If I crash and burn, then let my fire serve as fuel for my regeneration because we all start again somehow and setbacks are part of the dance of transformation.
I choose to Cha-Cha with my ups and downs and pick myself up again and again and again.
I honour the blessing that it is to be human and to have the choice to show up for myself regardless.
I deserve total, unconditional commitment to being, every single day of my life.
I have lived many lives, all of them separate from each other and enmeshed at the core.
I lived a life where I flirted with being a people-pleaser and lost access to my internal voice in the process. I hungrily consumed the lure of arrogant gurus with clay feet and fed off them for approval.
The more I eagerly admired qualities in them that I thought were separate from myself, the smaller and smaller I became.
That sick and hollow feeling swelling each time I let snide remarks slide and sexist jokes slip, staying trapped in my complacent smile whilst dry-heaving niceties.
I had never allowed myself to articulate the gut-wrenching anxiety that wanted so badly to scream, “Wake up!” until I realised that sometimes the pit of self-loathing has to fester before you hear the voice inside reminding you to let the light in.
Only then do you claw your way out and re-discover your breath, your voice, your essence.
I chose to turn my back on those constructed Gurus because I realised I was my own saviour and I no longer wished to serve the insatiable beast that constantly sought approval from others.
It’s a good day when that happens. Lighter, happier and awake are concepts that start to filter in to your psyche and whatever life you are in at that time starts to re-scramble towards rather than against and you shed a little bit of that old skin you didn’t like much.
I lived a life where topics like celebrity fashion and diets dominated conversation. I became good at talking about nothingness and what no-one was doing because being numb like that was safe for those around me.
It was killing me, even though my smile was wide and my tights were never laddered.
I failed at being part of the collective us when I uttered “there’s more to this” and suddenly became the sole trader of the outside them.
It was then when I learned what it feels like to be lonely in a crowd and how cruel isolation can be for those who dare to be different.
I lived a life where creativity was rife but progressive art was marred by personal politics and resilience was tested by the sour taste of envy. Thick skin grows, without you realising, when backstabbing tennis is an admired skill in the environment around you. Your suit of armour evolves into a shell of tight self-defence, cracking easily and without warning if you haven’t yet taught yourself how to release the aching, boiling vulnerability inside.

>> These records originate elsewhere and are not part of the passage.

Relaxed structures: P63mc AlN(10-10) on Pnma LaYO3(110)

4 cells of AlN(10-10) on 1 of LaYO3(110), with [1-21-3] along [001]; the film is strained by +3.1% and −3.7% in the plane and +0.4% along its normal. The learned potential PET-MAD placed the film on the substrate, for up to three pairs of terminations. DFT then relaxed up to 6 Å on each side of the interface, with the rest of the substrate held and the rest of the film rigid, and the same atoms of each slab alone.

The strained slab of P63mc AlN(10-10) alone (56 Al and 56 N atoms), relaxed in r2SCAN+rVV10:
112
Lattice="5.8676 0 0 0 10.437 0 0 0 30.24" pbc="T T F"
N 4.725 0.808 6.603
N 3.259 3.418 6.603
N 1.792 6.027 6.603
N 0.325 8.636 6.603
Al 0.35 1.707 6.816
Al 4.751 4.316 6.816
Al 3.284 6.925 6.816
Al 1.817 9.535 6.816
Al 3.433 1.795 7.394
Al 1.966 4.405 7.394
Al 0.499 7.014 7.394
Al 4.9 9.623 7.394
N 1.79 0.804 7.474
N 0.324 3.414 7.474
N 4.724 6.023 7.474
N 3.257 8.632 7.474
Al 1.192 0.466 9.301
N 3.962 2.098 9.257
Al 5.593 3.075 9.301
N 2.496 4.707 9.257
Al 4.126 5.684 9.301
N 1.029 7.316 9.258
Al 2.659 8.293 9.301
N 5.429 9.925 9.257
Al 4.148 0.479 10.168
N 1.032 2.099 10.19
Al 2.682 3.089 10.168
N 5.433 4.708 10.19
Al 1.215 5.698 10.168
N 3.966 7.317 10.19
Al 5.615 8.307 10.168
N 2.499 9.927 10.19
N 4.694 0.793 11.957
Al 0.469 1.777 11.967
N 3.227 3.402 11.957
Al 4.87 4.386 11.967
N 1.761 6.012 11.957
Al 3.403 6.995 11.967
N 0.294 8.621 11.957
Al 1.936 9.605 11.967
N 1.76 0.792 12.891
Al 3.403 1.777 12.881
N 0.293 3.402 12.891
Al 1.936 4.386 12.881
N 4.694 6.011 12.891
Al 0.469 6.996 12.881
N 3.227 8.62 12.891
Al 4.869 9.605 12.881
Al 1.202 0.472 14.664
N 3.961 2.098 14.654
Al 5.603 3.082 14.664
N 2.494 4.707 14.654
Al 4.136 5.691 14.664
N 1.027 7.316 14.654
Al 2.669 8.3 14.664
N 5.428 9.925 14.654
Al 4.136 0.472 15.578
N 1.026 2.097 15.588
Al 2.669 3.082 15.578
N 5.427 4.706 15.588
Al 1.202 5.691 15.578
N 3.96 7.316 15.588
Al 5.603 8.3 15.578
N 2.493 9.925 15.588
N 4.694 0.793 17.351
Al 0.469 1.777 17.361
N 3.227 3.402 17.351
Al 4.87 4.386 17.361
N 1.761 6.012 17.351
Al 3.403 6.995 17.361
N 0.294 8.621 17.351
Al 1.936 9.605 17.361
N 1.76 0.792 18.285
Al 3.403 1.777 18.275
N 0.293 3.402 18.285
Al 1.936 4.386 18.275
N 4.694 6.011 18.285
Al 0.469 6.996 18.275
N 3.227 8.62 18.285
Al 4.869 9.605 18.275
Al 1.211 0.479 20.064
N 3.966 2.101 20.052
Al 5.612 3.088 20.064
N 2.499 4.71 20.052
Al 4.145 5.697 20.064
N 1.033 7.319 20.052
Al 2.678 8.307 20.064
N 5.433 9.929 20.052
Al 4.121 0.464 20.929
Al 2.654 3.074 20.929
Al 1.187 5.683 20.929
Al 5.588 8.292 20.929
N 1.027 2.098 20.972
N 5.428 4.707 20.972
N 3.961 7.316 20.972
N 2.494 9.926 20.972
N 4.723 0.806 22.765
Al 0.498 1.795 22.833
N 3.256 3.415 22.765
Al 4.898 4.404 22.833
N 1.789 6.024 22.765
Al 3.431 7.013 22.833
N 0.322 8.634 22.765
Al 1.964 9.623 22.833
Al 3.285 1.709 23.418
Al 1.818 4.318 23.418
Al 0.351 6.928 23.418
Al 4.752 9.537 23.418
N 1.791 0.81 23.62
N 0.325 3.419 23.62
N 4.725 6.029 23.62
N 3.258 8.638 23.62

It seeps out anyway, vulnerability.
People notice it oozing out of you and it’s uncomfortable. It makes them uneasy because they too are deeply vulnerable and in sensing you they sense themselves.
We are not always ready for that kind of mirror or the realness that faces you, if you choose to see.
Sometimes, along the way, you meet a soul to call a friend and they too trickle vulnerability and you notice for the first time something in their eyes that says it might not be a bad thing to be open, to be sensitive. To let the cracks show.
You learn to celebrate the messiness by moisturizing your armour with a balm of radical self-love and you shed a little more of the skin that held you tightly in self-defence because it wasn’t working for you.
“Owning our story can be hard but not nearly as difficult as spending our lives running from it. Embracing our vulnerabilities is risky but not nearly as dangerous as giving up on love and belonging and joy—the experiences that make us the most vulnerable. Only when we are brave enough to explore the darkness will we discover the infinite power of our light.”
~ Brené Brown
In all my lives it’s thanks to the golden few souls who stayed throughout each career change, each up and down, that have enriched my soul and brightened by smile. I am eternally grateful for them, with all my body and soul.
Through their presence I have maintained some semblance of consistency in body, mind and spirit, recognising the simplest and most important human needs like a hug at the end of each day or a smile that whispers softly to the little person inside.
I discovered truly joyful things about love and my capacity to experience myself in love in ways I never imagined I was capable of getting remotely close to.
Such is the glint of the double-edged sword of living through many lives. There is always a plus if you choose to stick your tongue out and taste it.
Sometimes when you are living beside yourself, you discover the best form of courage and determination.
I have chosen a life now, dependent on opening my eyes to the what-if and expecting the best.
I have chosen to accept my flaws and I thank God for them for they make me whole.
I have decided being nice all the time is dangerous to my soul because it silences assertiveness. Standing up for myself means the mistakes I made in the past stay there, content as part of the overall life shaping process, with no desire to be repeated.
The lessons I have learned have taught me that truth is revealed, no matter what.
To face the truth about yourself, to really look at where your behaviour stems from, takes great courage. To acknowledge that truth, accept it and grow through your transformation, with those parts of yourself exposed without judgement, is when you truly start to live an authentic, honest life that makes your heart sing.
Then you shed the last little bit of skin that kept you small because it never worked for you anyway.